Pursuant to the terms of the Scilex-Oramed SPA, the Company issued the Oramed Note (see Note 8), which replaced Sorrento’s outstanding obligations to Oramed, warrants to purchase up to an aggregate of 4,500,000 shares of Common Stock (the “Closing Penny Warrant”) with an exercise price of $0.01 per share and restrictions on exercisability, and warrants to purchase up to an aggregate of 8,500,000 shares of Common Stock (the “Subsequent Penny Warrants” and together with the Closing Penny Warrant, the “Penny Warrants”), each with an exercise price of $0.01 per share and each with restrictions on exercisability. Additionally, the Company agreed to transfer to Oramed 4,000,000 SPAC Warrants (as defined below, which are currently exercisable for an aggregate of up to 114,286 shares of Common Stock), which were acquired by the Company under the Sorrento SPA. There was no change in the terms for the warrants transferred to Oramed as a result of the transactions described above. The remaining consideration for the Purchased Securities was comprised of a credit bid for all amounts of principal and accrued but unpaid interest outstanding under the Junior DIP Facility in an aggregate principal amount of $20.0 million, a $10.0 million cash payment, and the assumption and assignment of certain obligations of Sorrento for legal fees and expenses amounting to approximately $12.3 million.
The Company allocated the total consideration between the repurchased instruments by allocating to the repurchased Private Warrants their full value, with the remaining consideration allocated to the Common Stock, Series A Preferred Stock, and Public Warrants based on their relative fair values as of September 21, 2023.
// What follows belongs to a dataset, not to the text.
0.0985, 0.5803], ["O", 0.3023, 0.0171, 0.5536], ["Be", 0.8167, 0.9621, 0.5233], ["Be", 0.4651, 0.8015, 0.8485], ["O", 0.593, 0.0372, 0.8313], ["O", 0.9345, 0.1505, 0.8675], ["O", 0.5674, 0.7681, 0.9475], ["O", 0.6965, 0.2508, 0.6986], ["Be", 0.1841, 0.1072, 0.9354], ["Be", 0.833, 0.2263, 0.7762], ["Be", 0.5318, 0.853, 0.9095], ["Be", 0.8183, 0.2044, 0.8827], ["O", 0.1025, 0.2839, 0.6425], ["Be", 0.262, 0.5998, 0.768], ["O", 0.9503, 0.7321, 0.9543], ["O", 0.9441, 0.148, 0.7655], ["O", 0.522, 0.2699, 0.6415], ["Be", 0.8167, 0.1582, 0.6464], ["Be", 0.871, 0.4246, 0.7305], ["O", 0.2205, 0.9716, 0.7562], ["O", 0.7442, 0.645, 0.6436], ["O", 0.1831, 0.845, 0.8391], ["O", 0.5674, 0.9795, 0.7569], ["Be", 0.3254, 0.873, 0.5378], ["Be", 0.9648, 0.9104, 0.6829], ["Be", 0.2017, 0.2026, 0.6708], ["O", 0.1852, 0.1634, 0.8044], ["O", 0.4458, 0.8613, 0.5636], ["Be", 0.0327, 0.5532, 0.7951], ["O", 0.4804, 0.769, 0.7293], ["O", 0.093, 0.8973, 0.6653], ["O", 0.0022, 0.723, 0.7818], ["O", 0.526, 0.037, 0.5062], ["O", 0.4587, 0.3409, 0.5748], ["Be", 0.6807, 0.6006, 0.8164], ["O", 0.6532, 0.2388, 0.499], ["O", 0.9576, 0.4998, 0.635], ["O", 0.1148, 0.1493, 0.7115], ["O", 0.8367, 0.8915, 0.6625]]}, "definitions": "The barrier for holes is the channel's valence edge less the insulator's, and that for electrons is the insulator's conduction edge less the channel's. By our own rule, the glass's valence edge passes over one filled level for every 20 anions, which in oxides usually puts it 0.2 to 0.7 eV under the highest, and with nitrogen can put it further. Its conduction edge passes over up to as many empty levels that are spread over fewer than ten atoms.", "run_times": ["r²SCAN and HSE06 on the channel's crystal in our DFT code (8 atoms): 44 s on 16 vCPUs (Intel Xeon).", "melt, quench and vibrations of the glass with PET-MAD, 6 runs (143 atoms): 4,485 to 5,767 s each on 4 vCPUs (AMD EPYC).", "r²SCAN relaxation of the glass in our DFT code, 6 runs (143 atoms): 129 to 551 s each on 16 vCPUs (AMD EPYC, Intel Xeon).", "levels of the glass in our DFT code, once with HSE06 and twice with dielectric-dependent PBE0, 6 runs (143 atoms): 207 to 788 s each on 16 vCPUs (AMD EPYC, Intel Xeon).", "melt and quench of the insulator on the channel with PET-MAD, 10 runs (278 atoms): 787 to 2,711 s each on 16 vCPUs (AMD EPYC, Intel Xeon).", "r²SCAN relaxation of the stack in our DFT code, 10 runs (278 atoms): 157 to 443 s each on 16 vCPUs (AMD EPYC, Intel Xeon)."]}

"r²SCAN+rVV10": -1.15, "HSE06-D3(BJ)": -1.05, "rev-vdW-DF2": -0.91, "RPBE": 0.13, "ωB97M-V": -1.06}, {"member": "SiCl₄", "note": "F* + SiCl₄ → Cl* + SiFCl₃.", "r²SCAN+rVV10": -0.83, "HSE06-D3(BJ)": -0.76, "rev-vdW-DF2": -0.61, "RPBE": 0.37, "ωB97M-V": -0.76}, {"member": "SiHCl(CH₃)₂", "note": "F* + SiHCl(CH₃)₂ → Cl* + SiHF(CH₃)₂.", "r²SCAN+rVV10": -1.16, "HSE06-D3(BJ)": -1.06, "rev-vdW-DF2": -0.95, "RPBE": -0.03, "ωB97M-V": -1.04}, {"member": "TiCl₄", "note": "F* + TiCl₄ → Cl* + TiFCl₃. The gas is bound as an adduct, by its Ti to the surface's F. Its own record lists a doubt.", "r²SCAN+rVV10": -1.55, "HSE06-D3(BJ)": -1.44, "rev-vdW-DF2": -1.15, "RPBE": 0.17, "ωB97M-V": -1.55}], "agreement": {"margin": 0.03, "all methods but RPBE": {"on_each_member's_sign": {"agree": 6, "disagree": 0}, "on_each_pair's_order": {"agree": 14, "disagree": 0, "too_close_to_tell": 1}}, "all methods": {"on_each_member's_sign": {"agree": 1, "disagree": 3, "too_close_to_tell": 2}, "on_each_pair's_order": {"agree": 10, "disagree": 3, "too_close_to_tell": 2}}, "HSE06-D3(BJ) against r²SCAN+rVV10": {"on_each_member's_sign": {"agree": 6, "disagree": 0}, "on_each_pair's_order": {"agree": 14, "disagree": 0, "too_close_to_tell": 1}, "mean_difference": 0.122, "mean_absolute_difference_as_percent_of_the_mean_size": 8.8, "mean_absolute_difference_in_changes_between_members_as_percent_of_their_mean_size": 11.2}, "rev-vdW-DF2 against r²SCAN+rVV10": {"on_each_member's_sign": {"agree": 6, "disagree": 0}, "on_each_pair's_order": {"agree": 14, "disagree": 0, "too_close_to_tell": 1}, "mean_difference": 0.308, "mean_absolute_difference_as_percent_of_the_mean_size": 22.4, "mean_absolute_difference_in_changes_between_members_as_percent_of_their_mean_size": 23.9}, "ωB97M-V against r²SCAN+rVV10": {"on_each_member's_sign": {"agree": 6, "disagree": 0}, "on_each_pair's_order": {"agree": 14, "disagree": 0, "too_close_to_tell": 1}, "mean_difference": 0.0767, "mean_absolute_difference_as_percent_of_the_mean_size": 5.6, "mean_absolute_difference_in_changes_between_members_as_percent_of_their_mean_size": 9.6}, "RPBE against r²SCAN+rVV10": {"on_each_member's_sign": {"agree": 1, "disagree": 3, "too_close_to_tell": 2}, "on_each_pair's_order": {"agree": 10, "disagree": 3, "too_close_to_tell": 2}, "mean_difference": 1.43, "mean_absolute_difference_as_percent_of_the_mean_size": 104.2, "mean_absolute_difference_in_changes_between_members_as_percent_of_their_mean_size": 67.5}}}, {"quantity": "the reaction energy, in eV", "methods_and_checks": ["A model of a step in thermal atomic layer etching. Materials and reagents are varied systematically, so this pair needn't be a known or workable etch. A star marks what is bound to the surface. Each gas is the one written molecule, though some would condense or form dimers, as those of Al and Ga do strongly. Plane-wave PAW DFT on slabs in the DFT code, with no zero-point terms. A learned potential proposed the structures, r²SCAN+rVV10 converged them, and any other method is a single point on those. This sort missed our check against the temperatures at which chlorosilanes begin to exchange Cl for F on fluoride powders, which tests only an order. Over 14 cases, the path's highest point over the free reagent in r²SCAN+rVV10 put 16 of 22 like pairs (73%) in the measured order, where the mark was 75% and chance gives 50%. No other reagent or sort of surface was tested. Si(CH₃)₄, which doesn't react, lay above SiCl₄ on 5 of the 5 fluorides that have both values, where the mark was 5 of 6. No single step's measured barrier was found. RPBE has no dispersion term, so can put a state that dispersion binds, as it does a large adsorbed molecule, far too high. The methods' agreement is therefore also counted without it. A search with twice the effort and another seed led DFT to a highest saddle or a product over 0.1 eV lower in 8 of 28 repeated cases (by up to 1.19 eV), and to another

Before the closing of the Sorrento SPA transactions and in connection with the transactions contemplated by the Sorrento SPA, the Company formed two entities: (a) Scilex DRE Holdings LLC (“Holdco”), a single purpose entity that is the Company’s direct wholly owned subsidiary and (b) SCLX Stock Acquisition JV LLC, a single purpose bankruptcy-remote entity that is the Company’s indirect wholly owned subsidiary (“SCLX JV”), which was formed to hold the Purchased Securities. Holdco was formed to hold all the equity interests in SCLX JV. Holdco and SCLX JV are parties to the Security Agreement and Subsidiary Guarantee (see Note 8).
Series A Preferred Stock
Pursuant to the terms of the Sorrento SPA, the Company repurchased all of the outstanding Series A Preferred Stock. The Series A Preferred Stock was classified in permanent equity and did not have any bifurcated features. Therefore, the repurchase of the Series A Preferred Stock by the Company was treated as a redemption of shares, with the excess of the redemption price paid over the carrying value of the shares treated as a deemed dividend. The fair value of Series A Preferred Stock as of the repurchase date of September 21, 2023 was $52.6 million. The Company derecognized the carrying value of $3,000 of the Series A Preferred Stock, with $52.3 million in excess amount allocated as the reduction in additional paid-in capital. Although considered redeemed for accounting purposes, the shares of Series A Preferred Stock remain outstanding as they are held as collateral for the Oramed Note.
Treasury Stock
The Common Stock that has been repurchased by the Company under the Sorrento SPA is not intended for constructive retirement and is being held as collateral for the Oramed Note. In accordance with treasury stock accounting guidance, the consideration allocated to Common Stock is presented under a separate caption of Treasury Stock as a reduction of equity.
Penny Warrants
The exercise price of the Penny Warrants is $0.01 per share, subject to adjustments provided therein. The exercise price and number of shares of Common Stock issuable upon the exercise of the Penny Warrants will be subject to adjustment in the event of any stock dividend, stock split, recapitalization, reorganization or similar transaction, as described in the Penny Warrants; provided that there shall not be any adjustment to the exercise price of the Penny Warrants in the event the Company combines (by combination, reverse stock split or otherwise) its Common Stock into a smaller number of shares. Oramed may exercise the Penny Warrants by means of a “cashless exercise.” The Closing Penny Warrant and the Subsequent Penny Warrants utilize the same form of warrant.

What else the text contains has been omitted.